Top of Extracted text

Herman also unveils his classical leanings with three of the tracks featuring the string quartet of Pierre Colombet and Gabriel Le Magadure (violins), Matthieu Herzog (viola) and Raphael Merlin (cello). The string players appear on the opening title track, the most obviously classically influenced item on the record, sounding something like a piano sonata.

Brewer and Cleaver don’t enter the proceedings until track 2, an innovative look at “Con Alma”  that emphasises the beauty and lyricism of Gillespie’s melody and strips away the Latin clichés sometimes associated with the piece.
But the real meat of the album begins with the urgent, churning Herman original “Vertigo”. Here the improvisatory spirit and the high level of interaction between the members of the trio truly comes into focus for the first time. Herman’s lightning runs are brilliantly supported by the rhythm section. It’s thrilling stuff.

The first of the Israeli tunes Alexander Argov’s “Lamidbar” is nearly as fine with Herman’s Jarrett style improvising to the fore (he even sings along at times). Brewer and Cleaver offer energetic but sympathetic support-both are hugely impressive throughout the album and once again this is invigorating listening.

Herman lowers the temperature with the abstract ballad “Perpetua” which re-introduces some of his classical tendencies. Although less frenetic than it’s immediate predecessors it’s still thoroughly absorbing, again reminiscent of Jarrett at times, and seems to develop organically. The piece shows that Herman can tell a story, he’s not all about flash and wilful eclecticism. 
The string quartet return for Bjork’s “Isobel” adding dark textures to Cleaver’s insistent drum groove as Herman picks out the melody before moving on to improvise more expansively. It’s a highly effective pop/jazz/classical hybrid, brooding and distinctive.

Bottom of Extracted text

Judge whether each of these statements agrees with the album review, answering yes or no and quoting exactly the words of the review that decide the matter: (a) The string quartet plays on four of the tracks. (b) Brewer and Cleaver are first heard on track 2. (c) "Vertigo" was composed by Herman.

Top of Data

Simulation summary

monoclinic Ag3VO4 | PBE | formation energy: -1.1 eV/atom
K2AgCuO4 [Pmmm] | r2SCAN+rVV10 | formation energy: -1.0 eV/atom
Co3VSe4 [R3m, rhombohedral] | r2SCAN+rVV10 | formation energy: -0.4 eV/atom
KGdCu2F8 [I422, tetragonal] | r2SCAN | formation energy: -2.9 eV/atom
Cu2HgC4N4 [Pmmm, orthorhombic] | r2SCAN+rVV10 | formation energy: 0.2 eV/atom
LiBH4 [P42/nmc, tetragonal] | r2SCAN+rVV10 | formation energy: -0.3 eV/atom; vs measured: LiBH4 (Pnma): formation enthalpy = -190.8 kJ/mol, or -0.3296 eV/atom (298 K)
CsCu3S2 [P-3m1, trigonal] | HSE06 | formation energy: -0.7 eV/atom
Si3P4 [I-42m, tetragonal], without spin polarization | r2SCAN | formation energy: -0.1 eV/atom
ThPt2Ge2 [P21/c, monoclinic], without spin polarization | r2SCAN | formation energy: -1.0 eV/atom
KCl2 [C2/m, monoclinic] | r2SCAN | formation energy: -1.5 eV/atom
In3SiH3Te3 [Cm, monoclinic] | r2SCAN | formation energy: -0.2 eV/atom
Rb2NaGdF6 [Fm-3m, cubic] | PBE | formation energy: -3.3 eV/atom
Li2ZnSiS4 [I-4, tetragonal] | HSE06 | formation energy: -1.1 eV/atom
Cs2SrH4 [I4/mmm] | r2SCAN | formation energy: -0.4 eV/atom
Cs4BiBr3 [C2/m, monoclinic] | HSE06+D3 | formation energy: -1.6 eV/atom
La2ZnSb4 [P-4m2, tetragonal] | r2SCAN+rVV10 | formation energy: -0.9 eV/atom
Lu3YN4 [R-3m, rhombohedral] | r2SCAN | formation energy: -2.0 eV/atom
Nb4Os7Si6 [Im-3m, cubic] | PBE | formation energy: -0.4 eV/atom
ZnBeGe2N4 [P-42m, tetragonal] | r2SCANh | formation energy: -0.5 eV/atom
ThMn2Ge2 [I4/mmm, tetragonal] | r2SCAN | formation energy: -0.6 eV/atom
Na3LiPt2S6 [C2/m] | PBE | formation energy: -0.8 eV/atom
NaV2O4 [P2/m] | r2SCAN | formation energy: -2.5 eV/atom
NdMn2Ge2 [I4/mmm, tetragonal] | r2SCAN | formation energy: -0.6 eV/atom
Mn2S6O21 [R3, rhombohedral] | r2SCAN | formation energy: -1.4 eV/atom
Mg2CoH5 [P4/nmm, tetragonal] | r2SCAN | formation energy: -0.3 eV/atom; vs measured: formation enthalpy = -215 kJ/mol
scheelite-type SrWO4 | r2SCAN | formation energy: -2.9 eV/atom; vs measured: formation enthalpy = -1639.7 kJ/mol, or -2.8324 eV/atom (tetragonal, 298 K)
Cs4NaAu5 [Amm2] | r2SCAN | formation energy: -0.3 eV/atom
Mn3AuN [Pm-3m, cubic] | r2SCAN | formation energy: -0.5 eV/atom
RbMnBr2Cl2 [R-3, rhombohedral] | PBE | formation energy: -1.2 eV/atom
LiV4S8 [P-3m1] | PBEsol | formation energy: -1.0 eV/atom
Cs3LuBr6 [R-3c, rhombohedral] | r2SCAN | formation energy: -2.1 eV/atom
Sr3AgNiO5 [Imm2, orthorhombic] | r2SCAN | formation energy: -2.1 eV/atom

Bottom of Data

_Answer space_:
(a) No: "three of the tracks featuring the string quartet"
(b) Yes: "Brewer and Cleaver don’t enter the proceedings until track 2"
(c) Yes: "the urgent, churning Herman original “Vertigo”"